▶ **Document section**:

Igneous and Metamorphic Petrology - Week 7b Notes

Week 7b – Melting and Differentiation

Magma Differentiation

• Magma differentiation is influenced by several factors:
  • Melting of distinct sources.
  • Varying degrees of partial melting from one source.
  • Fractional crystallization.
  • Magma mixing.
  • Crustal assimilation or contamination.
  • Liquid immiscibility.

Harker Diagrams

• Harker diagrams plot the evolution of igneous rocks against $SiO_2$, which serves as a trace of differentiation.
• In Harker diagrams:
  • $SiO_2$ behaves as an incompatible element, increasing with differentiation.
  • Other element concentrations are controlled by fractionating phases.
  • Compatible elements decrease in the residual melt.
  • Incompatible elements increase in the residual melt.
• Kinks/inflections in Harker diagrams indicate changes in phase assemblage during basalt crystallization.
  • Early olivine (olv) and clinopyroxene (cpx) crystallization removes $MgO$ from the melt.
  • Plagioclase (plag) crystallization decreases $Al<em>2O</em>3$ and $CaO$.
  • $Na<em>2O$/$K</em>2O$ increases until alkali feldspars appear.

Element Compatibility

• Element compatibility determines how an element evolves during magma differentiation.
• It's defined by the distribution constant ($K_D$):
  • $K_D = \frac{\text{element in solid}}{\text{element in melt}}$
  • If K_D > 1, the element prefers the solid (compatible).
  • If K_D < 1, the element prefers the melt (incompatible).

Pseudo-Harker Diagrams

• Pseudo-Harker diagrams use $MgO$ and have a reverse scale.
• The slope of differentiation indicates what is crystallizing and the proportions.

Cumulates

• Cumulates are products of fractional crystallization in magma chambers.
  • $\Delta$ (density difference) controls whether crystals float or sink.
  • Stoke’s law controls the rate of settling.
• Mafic phases tend to sink, while feldspars can float in mafic magma.

Cumulate Textures

• Crystal settling leads to cumulate formation.
• Perfect spherical close packing has ~25% empty volume.
• A real cumulate pile resulting from crystal settling alone would have > 25% porosity.
• Orthocumulates:
  • Contain > 25% interstitial crystals/liquid.

▶ **What you need to do**: Please list the six factors that the petrology notes give as influencing magma differentiation.

▶ **Recorded data**:
Relaxed structures: In3Ga3As5Sb

In In3Ga3As5Sb, one As atom in 20 (site 1 of 5) was replaced by P, Ge or Te. All runs used one cell of 48 atoms, in which the atoms and the lattice relaxed.

In3Ga3As5Sb (P3m1), relaxed in r2SCAN+rVV10:
{"group": "P3m1", "cell": {"a": 4.198, "c": 20.713}, "sites": [["As", "1a", 0, 0, 0.3375], ["As", "1a", 0, 0, 0.839], ["As", "1b", "1/3", "2/3", 0.4908], ["As", "1b", "1/3", "2/3", 0.9929], ["As", "1c", "2/3", "1/3", 0.1656], ["Ga", "1a", 0, 0, 0.4553], ["Ga", "1a", 0, 0, 0.9578], ["Ga", "1c", "2/3", "1/3", 0.805], ["In", "1b", "1/3", "2/3", 0.12], ["In", "1b", "1/3", "2/3", 0.6169], ["In", "1c", "2/3", "1/3", 0.292], ["Sb", "1c", "2/3", "1/3", 0.6772]]}

P substituting for As (site 1 of 5) in In3Ga3As5Sb (P3m1), 1 in 20, relaxed in r2SCAN:
{"group": "P3m1", "cell": {"a": 8.419, "c": 20.774}, "sites": [["As", "1a", 0, 0, 0.4908], ["As", "1b", "1/3", "2/3", 0.1654], ["As", "1c", "2/3", "1/3", 0.3366], ["As", "1c", "2/3", "1/3", 0.8395], ["As", "3d", 0.0001, 0.5, 0.4908], ["As", "3d", 0.1659, 0.3318, 0.8398], ["As", "3d", 0.1667, 0.3333, 0.3373], ["As", "3d", 0.3315, 0.1658, 0.1648], ["As", "3d", 0.5, 0.0001, 0.993], ["Ga", "1b", "1/3", "2/3", 0.8068], ["Ga", "1c", "2/3", "1/3", 0.4547], ["Ga", "1c", "2/3", "1/3", 0.9585], ["Ga", "3d", 0.1631, 0.3263, 0.9588], ["Ga", "3d", 0.1667, 0.3333, 0.455], ["Ga", "3d", 0.3335, 0.1668, 0.805], ["In", "1a", 0, 0, 0.1169], ["In", "1a", 0, 0, 0.617], ["In", "1b", "1/3", "2/3", 0.2917], ["In", "3d", 0.0008, 0.5004, 0.6171], ["In", "3d", 0.3325, 0.1663, 0.2914], ["In", "3d", 0.5002, 0.0004, 0.12], ["P", "1a", 0, 0, 0.9929], ["Sb", "1b", "1/3", "2/3", 0.6783], ["Sb", "3d", 0.3334, 0.1667, 0.6771]]}

P substituting for As (site 1 of 5) in In3Ga3As5Sb (P3m1), 1 in 20, relaxed in PBEsol:
{"group": "P3m1", "cell": {"a": 8.393, "c": 20.698}, "sites": [["As", "1a", 0, 0, 0.4907], ["As", "1b", "1/3", "2/3", 0.1653], ["As", "1c", "2/3", "1/3", 0.3365], ["As", "1c", "2/3", "1/3", 0.8395], ["As", "3d", 0.0001, 0.5001, 0.9929], ["As", "3d", 0.0001, 0.5001, 0.4908], ["As", "3d", 0.1658, 0.3317, 0.8398], ["As", "3d", 0.1667, 0.3334, 0.3372], ["As", "3d", 0.3314, 0.1657, 0.1647], ["Ga", "1b", "1/3", "2/3", 0.807], ["Ga", "1c", "2/3", "1/3", 0.4549], ["Ga", "1c", "2/3", "1/3", 0.9588], ["Ga", "3d", 0.163, 0.3259, 0.9591], ["Ga", "3d", 0.1667, 0.3333, 0.4552], ["Ga", "3d", 0.3336, 0.1668, 0.8051], ["In", "1a", 0, 0, 0.1167], ["In", "1a", 0, 0, 0.6169], ["In", "1b", "1/3", "2/3", 0.2916], ["In", "3d", 0.001, 0.5005, 0.6171], ["In", "3d", 0.3325, 0.1662, 0.2913], ["In", "3d", 0.5002, 0.0004, 0.1199], ["P", "1a", 0, 0, 0.9929], ["Sb", "1b", "1/3", "2/3", 0.6785], ["Sb", "3d", 0.3335, 0.1667, 0.6771]]}

Ge substituting for As (site 1 of 5) in In3Ga3As5Sb (P3m1), 1 in 20, spin-polarized, relaxed in r2SCAN:
{"group": "P3m1", "cell": {"a": 8.397, "c": 20.925}, "sites": [["As", "1a", 0, 0, 0.4899], ["As", "1b", "1/3", "2/3", 0.165], ["As", "1c", "2/3", "1/3", 0.338], ["As", "1c", "2/3", "1/3", 0.8409], ["As", "3d", 0.0022, 0.5011, 0.9929], ["As", "3d", 0.1668, 0.3335, 0.3371], ["As", "3d", 0.1678, 0.3356, 0.8408], ["As", "3d", 0.3319, 0.1659, 0.1664], ["As", "3d", 0.5, 0.0001, 0.4899], ["Ga", "1b", "1/3", "2/3", 0.8051], ["Ga", "1c", "2/3", "1/3", 0.454], ["Ga", "1c", "2/3", "1/3", 0.9602], ["Ga", "3d", 0.1629, 0.3258, 0.9603], ["Ga", "3d", 0.1667, 0.3335, 0.4536], ["Ga", "3d", 0.3322, 0.1661, 0.8068], ["Ge", "1a", 0, 0, 0.9932], ["In", "1a", 0, 0, 0.1173], ["In", "1a", 0, 0, 0.615], ["In", "1b", "1/3", "2/3", 0.2903], ["In", "3d", 0.3343, 0.1671, 0.2911], ["In", "3d", 0.5003, 0.0005, 0.6147], ["In", "3d", 0.501, 0.002, 0.1196], ["Sb", "1b", "1/3", "2/3", 0.6772], ["Sb", "3d", 0.3336, 0.1668, 0.6781]]}

Ge substituting for As (site 1 of 5) in In3Ga3As5Sb (P3m1), 1 in 20, spin-polarized, relaxed in PBEsol:
{"group": "P3m1", "cell": {"a": 8.374, "c": 20.836}, "sites": [["As", "1a", 0, 0, 0.4899], ["As", "1b", "1/3", "2/3", 0.1648], ["As", "1c", "2/3", "1/3", 0.3378], ["As", "1c", "2/3", "1/3", 0.8408], ["As", "3d", 0.0023, 0.5012, 0.9927], ["As", "3d", 0.1668, 0.3336, 0.337], ["As", "3d", 0.1679, 0.3358, 0.8408], ["As", "3d", 0.3316, 0.1658, 0.1662], ["As", "3d", 0.5001, 0.0001, 0.4898], ["Ga", "1b", "1/3", "2/3", 0.805], ["Ga", "1c", "2/3", "1/3", 0.4544], ["Ga", "1c", "2/3", "1/3", 0.9602], ["Ga", "3d", 0.1631, 0.3263, 0.9605], ["Ga", "3d", 0.1667, 0.3335, 0.454], ["Ga", "3d", 0.3321, 0.166, 0.8069], ["Ge", "1a", 0, 0, 0.9928], ["In", "1a", 0, 0, 0.1171], ["In", "1a", 0, 0, 0.6151], ["In", "1b", "1/3", "2/3", 0.2902], ["In", "3d", 0.3343, 0.1671, 0.2912], ["In", "3d", 0.5003, 0.0007, 0.6148], ["In", "3d", 0.501, 0.0021, 0.1195], ["Sb", "1b", "1/3", "2/3", 0.6771], ["Sb", "3d", 0.3336, 0.1668, 0.6783]]}

Te substituting for As (site 1 of 5) in In3Ga3As5Sb (P3m1), 1 in 20, relaxed in r2SCAN:
{"group": "P3m1", "cell": {"a": 8.505, "c": 20.799}, "sites": [["As", "1a", 0, 0, 0.4912], ["As", "1b", "1/3", "2/3", 0.1675], ["As", "1c", "2/3", "1/3", 0.3393], ["As", "1c", "2/3", "1/3", 0.8369], ["As", "3d", 0.1665, 0.3329, 0.3384], ["As", "3d", 0.1675, 0.335, 0.8358], ["As", "3d", 0.3393, 0.1696, 0.1674], ["As", "3d", 0.5001, 0.0002, 0.4909], ["As", "3d", 0.5008, 0.0016, 0.9933], ["Ga", "1b", "1/3", "2/3", 0.7996], ["Ga", "1c", "2/3", "1/3", 0.4577], ["Ga", "1c", "2/3", "1/3", 0.9547], ["Ga", "3d", 0.1665, 0.333, 0.4572], ["Ga", "3d", 0.1797, 0.3594, 0.9531], ["Ga", "3d", 0.3347, 0.1674, 0.802], ["In", "1a", 0, 0, 0.1327], ["In", "1a", 0, 0, 0.6179], ["In", "1b", "1/3", "2/3", 0.2951], ["In", "3d", 0.0034, 0.5017, 0.1211], ["In", "3d", 0.3347, 0.1674, 0.295], ["In", "3d", 0.5006, 0.0013, 0.6175], ["Sb", "1b", "1/3", "2/3", 0.6734], ["Sb", "3d", 0.3334, 0.1667, 0.6752], ["Te", "1a", 0, 0, 0.9937]]}

Te substituting for As (site 1 of 5) in In3Ga3As5Sb (P3m1), 1 in 20, relaxed in PBEsol:
{"group": "P3m1", "cell": {"a": 8.463, "c": 20.797}, "sites": [["As", "1a", 0, 0, 0.4905], ["As", "1b", "1/3", "2/3", 0.1677], ["As", "1c", "2/3", "1/3", 0.3392], ["As", "1c", "2/3", "1/3", 0.8372], ["As", "3d", 0.1664, 0.3329, 0.3383], ["As", "3d", 0.1675, 0.335, 0.8361], ["As", "3d", 0.3396, 0.1698, 0.1674], ["As", "3d", 0.5001, 0.0001, 0.4905], ["As", "3d", 0.501, 0.0021, 0.9937], ["Ga", "1b", "1/3", "2/3", 0.8003], ["Ga", "1c", "2/3", "1/3", 0.4572], ["Ga", "1c", "2/3", "1/3", 0.9552], ["Ga", "3d", 0.1666, 0.3333, 0.4568], ["Ga", "3d", 0.1795, 0.359, 0.9537], ["Ga", "3d", 0.3345, 0.1672, 0.8029], ["In", "1a", 0, 0, 0.1323], ["In", "1a", 0, 0, 0.6164], ["In", "1b", "1/3", "2/3", 0.2948], ["In", "3d", 0.0035, 0.5018, 0.121], ["In", "3d", 0.3347, 0.1673, 0.2945], ["In", "3d", 0.5008, 0.0017, 0.6165], ["Sb", "1b", "1/3", "2/3", 0.6738], ["Sb", "3d", 0.3327, 0.1663, 0.6757], ["Te", "1a", 0, 0, 0.9939]]}

Te substituting for As (site 1 of 5) in In3Ga3As5Sb (P3m1), 1 in 20, relaxed in r2SCAN+rVV10:
{"group": "P3m1", "cell": {"a": 8.468, "c": 20.712}, "sites": [["As", "1a", 0, 0, 0.4911], ["As", "1b", "1/3", "2/3", 0.1676], ["As", "1c", "2/3", "1/3", 0.3394], ["As", "1c", "2/3", "1/3", 0.837], ["As", "3d", 0.1664, 0.3328, 0.3384], ["As", "3d", 0.1674, 0.3349, 0.8358], ["As", "3d", 0.3395, 0.1698, 0.1673], ["As", "3d", 0.5001, 0.0002, 0.4908], ["As", "3d", 0.5009, 0.0018, 0.9932], ["Ga", "1b", "1/3", "2/3", 0.7997], ["Ga", "1c", "2/3", "1/3", 0.4577], ["Ga", "1c", "2/3", "1/3", 0.9549], ["Ga", "3d", 0.1665, 0.333, 0.4573], ["Ga", "3d", 0.1797, 0.3593, 0.9531], ["Ga", "3d", 0.3347, 0.1674, 0.8022], ["In", "1a", 0, 0, 0.1327], ["In", "1a", 0, 0, 0.6178], ["In", "1b", "1/3", "2/3", 0.2952], ["In", "3d", 0.0035, 0.5018, 0.121], ["In", "3d", 0.3348, 0.1674, 0.2949], ["In", "3d", 0.5007, 0.0014, 0.6173], ["Sb", "1b", "1/3", "2/3", 0.6734], ["Sb", "3d", 0.3334, 0.1667, 0.6754], ["Te", "1a", 0, 0, 0.9937]]}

▶ **Solution to this task**:
- Melting of distinct sources
- Varying degrees of partial melting from one source
- Fractional crystallization
- Magma mixing
- Crustal assimilation or contamination
- Liquid immiscibility